··· DOCUMENT SECTION
Breaking Into a Genre: Neil Gaiman Style

Posted by emily

Just before we launched our current feature for Neil Gaiman's THE OCEAN AT THE END OF THE LANE, one of our readers, Sue from the Wordsworth Book Club, contacted Carol and asked for a guide for this book, as well as other materials that would enhance her book group's discussion. In her email she said, “Our book club is discussing THE OCEAN AT THE END OF THE LANE and whenever I select a Fantasy/Myth/Fairy Tale there is a lot of discussion about ‘what the book is about.’” She went on to say, “I enjoy the books just for the enjoyment of reading it and really don’t try to ‘figure it out.’  I try to select books for our discussions that cover different genre than they would normally read with good response and success. This is one genre they do have a problem with, so I am asking if you can direct me to a good review or discussion on the book that can help them understand the meaning of the story.” Sue’s sister and brother-in-law are published writers and both “have been very insistent that I try all genres to truly enjoy reading, fantasy or science fiction being among those choices.”

We shared our guide and this New York Times review that the publisher suggested but, intrigued, we asked her more about her group and their discussion.   

Sue lives in a 55+-condominium neighborhood comprised of 50 two-story buildings. She said, “The community has two book groups; one meets in the mornings  (the second Tuesday of the month) and one in the evenings in our Village Hall Library, which a few of us maintain for the community with donated books that can be checked out “.  With over 1,200 titles, they have “a nice place for the residents of West Neck to read and enjoy the written word.”

She goes on to say, “We walk to the morning group because it is held in the hostess’ home. We are all retired and now have time to enjoy reading on a larger scale, even though we are probably far busier volunteering for various things than we were when we were working. There are lots of retired teachers and nurses among us, as those were the careers for women when we were young. “The average age of the group attendees is 65. Sue goes on to say, “We have become open to new genres since the book clubs were started. There are 10 of us who attend both AM and PM meetings and two more who attend the morning meetings only. We have a few who only attend when the book is something there are interested in.”
······
TRY IT → List every person who is mentioned by name in the book club post, including its header lines.
··· PROVIDED RECORDS
Simulation summary

## NaErS<sub>2</sub> (10-14) deposited on AgCuS (010)
r2SCAN+rVV10 with HSE06 band edges results
remark: 4f levels left out
valence offset (film less substrate): 0.17 eV
conduction offset (film less substrate): 2.17 eV

## a-Lu<sub>0.8</sub>Al<sub>0.2</sub>O<sub>1.5</sub>/GaN
dielectric-dependent PBE0 results
remark: a learned potential made the glass
calculated insulator gap: 5.730 eV

## Bi_(Ge,Si) at the PtSi(110)/Si<sub>0.5</sub>Ge<sub>0.5</sub>(111) interface, 1.25×10¹⁴ per cm²
r²SCAN results
remark: the Fermi level reaches a band edge; a lone dopant may differ; an idealized interface; this method failed its lab check
shift of the electron barrier (doped less clean): -0.06 eV

## InGaSb<sub>2</sub> (112) [zincblende (110)]/CdZnTe<sub>2</sub> (100) [zincblende (110)] junction, lattice match 3
r2SCAN+rVV10 results
work of separation: 0.96 J/m²
shortest distance across: 2.61 Å
interface dipole: -0.15 eV

## Au<sub>3</sub>Pd gate electrode on a-HfO<sub>2</sub>
r²SCAN results
remark: a learned potential made the glass
work function of the parted electrode: 5.172 eV
unrelaxed work of separation: 0.681 J/m²

## ZnSnP<sub>2</sub> (100) deposited on CuBr (100), lattice match 2
HSE06 results
remark: not checked against measurements
valence offset (film less substrate): 0.62 eV
conduction offset (film less substrate): 0.17 eV

## ZrN (100)/BaGeF<sub>6</sub> (10-10) junction
r2SCAN+rVV10 results
shortest distance across: 2.02 Å
interface dipole: -1.67 eV

## Al<sub>4</sub>C<sub>3</sub> (0001)/SrMg<sub>2</sub>Bi<sub>2</sub> (0001) junction
r2SCAN+rVV10 results
work of separation: 0.67 J/m²
shortest distance across: 2.42 Å
interface dipole: -0.65 eV

## F as an interstitial at the interface of SiO2 on 4H-SiC(0001), 1.74×10¹⁴ per cm²
HSE06 results
remark: a nearly equal site gives another shift; an idealized interface; this method failed its lab check
segregation energy (from the interior of 4H-SiC): -3.03 eV
potential step from the dopant (rise of SiO2's bands against SiC's): 0.00 eV

## Ca<sub>3</sub>VN<sub>3</sub> (100)/LiOH (001) junction
r2SCAN+rVV10 results
work of separation: 0.83 J/m²
shortest distance across: 1.02 Å
interface dipole: 0.50 eV

## Ti<sub>5</sub>Si<sub>3</sub> (10-10)/monoclinic BiVO<sub>4</sub> (010) junction
r2SCAN+rVV10 results
remark: this method failed a lab check: work of separation
work of separation: 3.12 J/m²

## In<sub>0.375</sub>Ga<sub>0.625</sub>As<sub>0.375</sub>P<sub>0.625</sub>/AlAs, pseudomorphic on GaAs(001)
HSE06+SOC results
electron barrier from the first layer into the second: 0.089 eV
hole barrier from the first layer into the second: 0.323 eV
calculated first layer's gap: 1.560 eV
calculated second layer's gap: 1.971 eV

## NbIr<sub>3</sub> (110)/HfC (100) junction
r2SCAN+rVV10 results
work of separation: 3.60 J/m²
shortest distance across: 2.10 Å
contact potential: 0.48 eV

## interstitial oxygen segregated at the NiSi<sub>2</sub>(110)/Si(110) interface, 1.59×10¹⁴ per cm²
HSE06 results
remark: an idealized interface; the same calculation in r2SCAN failed its lab check
segregation energy (from the interior of Si): -0.04 eV
segregation energy (from the interior of NiSi2): -1.55 eV
partition energy (inside NiSi2 less inside Si): 1.51 eV
shift of the electron barrier (doped less clean): -0.06 eV

## TaN-terminated Ta<sub>2</sub>N (−12−11) (ε-Fe2N type) covered by Ir (111)
r2SCAN+rVV10 results
spacing: 2.19 Å

## W (100)/ML GeS junction
r2SCAN+rVV10 results
remark: the sheet didn't stay whole
unrelaxed work of separation: 5.217 J/m²
spacing: 1.631 Å
work function of the contact: 4.225 eV
change of vacuum level on adding the sheet: 0.135 eV

## CaF<sub>2</sub> (110) (fluorite type) covered by Ru (0001)
r2SCAN+rVV10 results
spacing: 2.32 Å

## Ni<sub>3</sub>B–AlN (000-1) interface
r²SCAN results
interface energy: 2.34 J/m²

## GaN/In0.0625Al0.75Ga0.1875N on GaN(0001)
HSE06+SOC results
electron barrier from the first layer into the second: 0.703 eV
calculated first layer's gap: 3.223 eV
calculated second layer's gap: 4.361 eV

## Cl_i at the Ge/Si(110) heterointerface, 1.59×10¹⁴ per cm²
r²SCAN results
remark: another sort of site lies lower
energy relative to the main interface site (as an interstitial, in the interior of Si): 0.12 eV
energy relative to the main interface site (in place of Ge, in the first atomic layer of Ge): -0.09 eV
energy relative to the main interface site (in place of Ge, in the second atomic layer of Ge): -0.04 eV
energy relative to the main interface site (as an interstitial, in the interface): 0.00 eV
energy relative to the main interface site (in place of Ge, in the interior of Ge): -0.14 eV
energy relative to the main interface site (as an interstitial, in the interior of Ge): 0.00 eV

## Fm-3m BaS(100) on P21/c La2SiO5(010)
r2SCAN+rVV10 results
work of separation: 0.63 J/m²
shortest distance across: 2.63 Å
interface dipole: -0.29 eV

## In<sub>0.5</sub>Ga<sub>0.5</sub>As<sub>0.4375</sub>P<sub>0.5625</sub>/AlP, pseudomorphic on GaAs(001)
HSE06+SOC results
electron barrier from the first layer into the second: -0.249 eV
hole barrier from the first layer into the second: 0.741 eV
calculated first layer's gap: 1.394 eV
calculated second layer's gap: 1.886 eV

## monolayer BiOBr on NbN(100)
r2SCAN+rVV10 with HSE06 band edges results
remark: this method failed a lab check: a barrier's change between two contacts, against spectra
hole barrier: 3.85 eV

## MgAg (110)/CuAl<sub>2</sub> (101) junction
r2SCAN+rVV10 results
work of separation: 2.06 J/m²
shortest distance across: 2.51 Å
contact potential: -0.49 eV

## hexagonal MoTe<sub>2</sub> (0001)/NaTmS<sub>2</sub> (0001) junction
r2SCAN+rVV10 results
work of separation: 0.28 J/m²
shortest distance across: 3.11 Å
interface dipole: 0.88 eV

## PtSSe/PbFI heterobilayer
HSE06 with r2SCAN's spin-orbit shift results
calculated lower sheet's gap: 2.774 eV
calculated upper sheet's gap: 2.111 eV

## Ta<sub>2</sub>C (0001)/cubic CdS (111)A junction
r2SCAN+rVV10 results
remark: this method failed a lab check: work of separation
work of separation: 3.16 J/m²

## SrP (10-10)/InVO<sub>4</sub> (001) junction
r2SCAN+rVV10 results
work of separation: 2.09 J/m²
shortest distance across: 2.40 Å
interface dipole: -0.61 eV

## TeO<sub>3</sub> (01-12) deposited on GeS (001)
r2SCAN+rVV10 with HSE06 band edges results
valence offset (film less substrate): -2.10 eV
conduction offset (film less substrate): -0.64 eV

## TiO2-terminated BaTiO<sub>3</sub> (001) (cubic perovskite type) covered by Ce (001)
r2SCAN+rVV10 results
spacing: 2.04 Å

## MgCu<sub>2</sub> (100) on top of Ca<sub>4</sub>As<sub>2</sub>O (001)
r2SCAN+rVV10 with HSE06 band edges results
remark: this method failed a lab check: a barrier's change between two metals on one substrate
electron barrier: 0.60 eV
hole barrier: 1.26 eV

## MgLa on 3C-SiC(001)
r²SCAN results
interface energy: 1.16 J/m²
······
ANSWER TO THE EXERCISE →
- Neil Gaiman
- emily
- Sue
- Carol